Southeastern Utah is one of the most remarkable places in the United States. Its vast red-rock landscape seems to go on forever. I was lucky to recently spend three days under the Bears Ears, named for twin buttes that poke up from the landscape and look like, well, the ears of a bear. I pitched my backpacking tent among dozens of others — and a couple of teepees, too — in a meadow surrounded by a beautiful ponderosa pine forest, right in the shadow of Bears Ears.
The first night, a full moon illuminated my steps back to my tent after dinner and conversation with the Navajo, Hopi, Zuni and Ute tribes who—like the rest of us—had gathered in the meadow to support the area’s protection. The next day, I would follow them on the 90-minute drive to the town of Bluff, where Interior Secretary Sally Jewell had come to hear comments from the public on the proposed Bears Ears National Monument.

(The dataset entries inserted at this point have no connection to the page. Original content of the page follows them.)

Crystal & Space group & Theory & low-frequency dielectric constant \\
\hline
BaMgS2O8 & R-3 & DFT-r2SCAN & 7.4 \\
Cd$_{3}$BeTe$_{3}$S & Cm & DFT-r2SCAN & 10.6 \\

First-principles data

Formula, Symmetry, Method, Volume [Å³/atom]
HfSn3Si2Ge2O16, #25, DFT (PBEsol), 10.4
Cs3RbTl2Br6 (space group No. 12) by HSE06 hybrid DFT → calculated bandgap energy 4.48 eV
Pd3SbO8 (space group No. 166) by r2SCAN meta-GGA → Pd 4d projected DOS at the Fermi level (states/eV per Pd atom) 0.52, Sb 5s projected DOS at the Fermi level (states/eV per Sb atom) 0.00, Sb 5p projected DOS at the Fermi level (states/eV per Sb atom) 0.11, O 2p projected DOS at the Fermi level (states/eV per O atom) 0.19
PdAu5Zn8 (space group No. 82) by r2SCAN meta-GGA → CIELAB lightness L* 94, CIE 1976 a* coordinate -1, CIE b* 3, chroma in the CIE L*a*b* colour space 3
YAgTe2O8 (space group No. 82) by r2SCAN shifted to the HSE06 gap → RI (long-wavelength limit) 2.06, high-frequency relative permittivity 4.23, optical constant n at 589 nm 2.15, birefringence Δn at long wavelengths 0.064, Δn(589 nm) 0.081, E_onset (direct absorption, α = 1/μm) 2.70 eV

More than 1,400 people poured into Bluff (population: 300) for the July 15 hearing — a testament to Utah residents’ eagerness to protect the region. Time was too short to hear everyone. So speakers chosen by lottery spoke, one after another, of what the surrounding landscape meant to them. Navajo President Russell Begaye called the Bears Ears area a “place of healing and spirituality” and said that “Navajos relate to the Bears Ears area as other people relate to their relatives.” A San Juan County resident spoke of how she valued the freedom to use the land as she chose, just as her family had done for generations.
Everyone who spoke shared a passion for the land and a desire to protect it. The question for Secretary Jewell is how to do that.
One option — the Public Lands Initiative, a bill introduced by Representative Rob Bishop (R-Utah) — has been presented as a compromise in the intense debates over how to use Utah’s wilderness. The reality, however, is that energy development and motorized use would win and wilderness would lose out under Bishop’s plan. The bill fails to protect 62 percent of the land citizens have proposed for wilderness. And the bill’s “National Conservation Areas” would allow numerous uses, like grazing and road-building, that few would call conservation. Finally, when it comes to Bears Ears itself, the bill protects only a small piece of the landscape, exposing the area’s natural and cultural resources to further destruction.
The better option—designation as a National Monument by President Obama under the Antiquities Act — offers immediate and lasting protection for 1.9 million acres of naturally rich and culturally important tribal lands. The monument proposal, developed by the Bears Ears Inter-Tribal Coalition, protects existing uses but prevents future destruction. It offers a powerful new model for managing our public lands: tapping into the wisdom and experience of Native Americans to preserve the land for future generations as they have struggled to preserve it in the past. Access to the land for a variety of uses won’t end with monument designation; neither will public comment. Most importantly, Native Americans will have a say in the preservation and management of the land.
Secretary Jewel has said she sleeps better when her decisions protect places for tomorrow—not just today. A national monument designation will do that for Bears Ears. Bishop’s Public Lands Initiative will not.